WORK REQUIRED: The answer must be a single number: how many lines in the entries hold the string "uniaxial".
+-------+
[mBEEF] cubic ordered FeSn0.5Ge0.5 (Fm-3m), on the lattice of Fe2AlGe: total magnetic moment per atom = 0.00 Bohr magnetons per atom
[vdW-DF-C09] monoclinic Au4Cr (C2/m): total magnetic moment per atom = 0.00 Bohr magnetons per atom
[DFT-LDA] TiPt2Se4Te2 (P-3m1), +1% uniaxial strain along [11-20]: total magnetic moment per atom = 0.00 Bohr magnetons per atom
[DFT (PBEsol)] tetragonal MoRb2H4Br2 (I4/mmm): total magnetic moment per atom = 0.22 Bohr magnetons per atom
[HSE06 hybrid DFT] L11 NiCu (remark: doubtful): total magnetic moment per atom = 0.53 Bohr magnetons per atom
[TM] LaBiRuAlO6 (R3): total magnetic moment per atom = 0.10 Bohr magnetons per atom
[DFT-LDA] tetragonal NiFe2Mn2 (I4mm): total magnetic moment per atom = 2.55 Bohr magnetons per atom
[rVV10] monoclinic AlMoOCl4 (C2/m) (remark: doubtful): total magnetic moment per atom = 0.01 Bohr magnetons per atom
[HSE06 hybrid DFT] rhombohedral FeYO3 (R-3c), on the lattice of LaFeO3: total magnetic moment per atom = 1.00 Bohr magnetons per atom
[LDA+SOC] cubic Cu2Rh (Fd-3m): total magnetic moment per atom = 0.16 Bohr magnetons per atom
[SCAN] cubic CuNiYMg (F-43m), on the lattice of MgScNiCu: total magnetic moment per atom = 0.00 Bohr magnetons per atom
[PBEsol+SOC] tetragonal Eu4Sb2O (I4/mmm): total magnetic moment per atom = 3.97 Bohr magnetons per atom
[r²SCAN+rVV10] CdI2-type VI2, -3% uniaxial strain along [1-100]: total magnetic moment per atom = 1.00 Bohr magnetons per atom
[DFT (PBEsol)] B19 AuTi, -3% biaxial strain in the (100) plane, other dimensions held: total magnetic moment per atom = 0.18 Bohr magnetons per atom
[r2SCAN meta-GGA] cubic SnFe2Ti (Fm-3m), on the lattice of TiRu2Sn (remark: doubtful): total magnetic moment per atom = 0.94 Bohr magnetons per atom
[DFT (PBEsol)] ZrWCoSi2 (I-4m2): total magnetic moment per atom = 0.24 Bohr magnetons per atom
[HSE06 hybrid DFT] rhombohedral VLa2CaO6 (R-3): total magnetic moment per atom = 0.10 Bohr magnetons per atom
[AM05] MnCN2 (R-3m): total magnetic moment per atom = 0.00 Bohr magnetons per atom
[r2SCAN meta-GGA] orthorhombic CoBa2O3 (Immm): total magnetic moment per atom = 0.24 Bohr magnetons per atom
[HISS] tetragonal NiCo2Y3 (P4/mmm): total magnetic moment per atom = 0.21 Bohr magnetons per atom
[DFT-LDA] rhombohedral Fe3TiZr2 (R-3m) (remark: doubtful: the result may owe much to the strain of another method's geometry): total magnetic moment per atom = 0.49 Bohr magnetons per atom
[HSE06 hybrid DFT] rhombohedral Al3FeTaZr (R3m): total magnetic moment per atom = 0.53 Bohr magnetons per atom
[r²SCAN+SOC] tetragonal CuFeN (P4/nmm), at 12 GPa: total magnetic moment per atom = 1.13 Bohr magnetons per atom
[HISS] cubic Ni3W (Pm-3m): total magnetic moment per atom = 0.53 Bohr magnetons per atom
crystal & symmetry & functional & volume per atom [Å^3/atom] & experiment \\
\hline
Ca2CdSbBr3 & P4/mmm & DFT-LDA & 29.1 & - \\
CaZnSn & Pnma & r²SCAN & 23.7 & CaZnSn (P63mc): volume = 23.86 Å³/atom (diffraction) \\
MoAl3Cu2 & Imm2 & PET-OMat-S (machine-learned potential) & 14.1 & - \\
MgZn5GeO8 & Immm & r²SCAN & 10.2 & - \\
Ba2SrCl6 & Immm & GGA-PBEsol & 30.1 & - \\
Ir4Cd3Si & Fmmm & r²SCAN & 15.6 & - \\
Cs2BaCd2O4 & C2/m & HSE & 22.8 & - \\
L12 ZrPt3 & Pm-3m & PET-MAD-S 1.6 (machine-learned potential) & 16.3 & volume = 15.88 Å³/atom (diffraction) \\
NiAgAl2 & Fm-3m & r²SCAN & 13.8 & - \\
Ti3Si & Pm-3n & MACE-MPA-0 (machine-learned potential) & 15.1 & - \\
Sr4Cu2O4BrClI2 & Amm2 & r²SCAN & 21.6 & - \\
Al4Ga2PN5 & C2 & GGA-PBEsol & 10.1 & - \\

Calculated properties

formula	space group	case	theory	atomic volume [A^3/atom]	experiment
magnesium zinc oxide (MgZn₂O₃)	P3m1	+3% (10-10) biaxial strain	PET-OMat-S+D3(BJ) (machine-learned potential)	12	-
LiCuO	I4/mmm	-	DFT-PBE	12	volume 11.50 Å³/atom (diffraction)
+-------+
EXERCISE RESULT: 2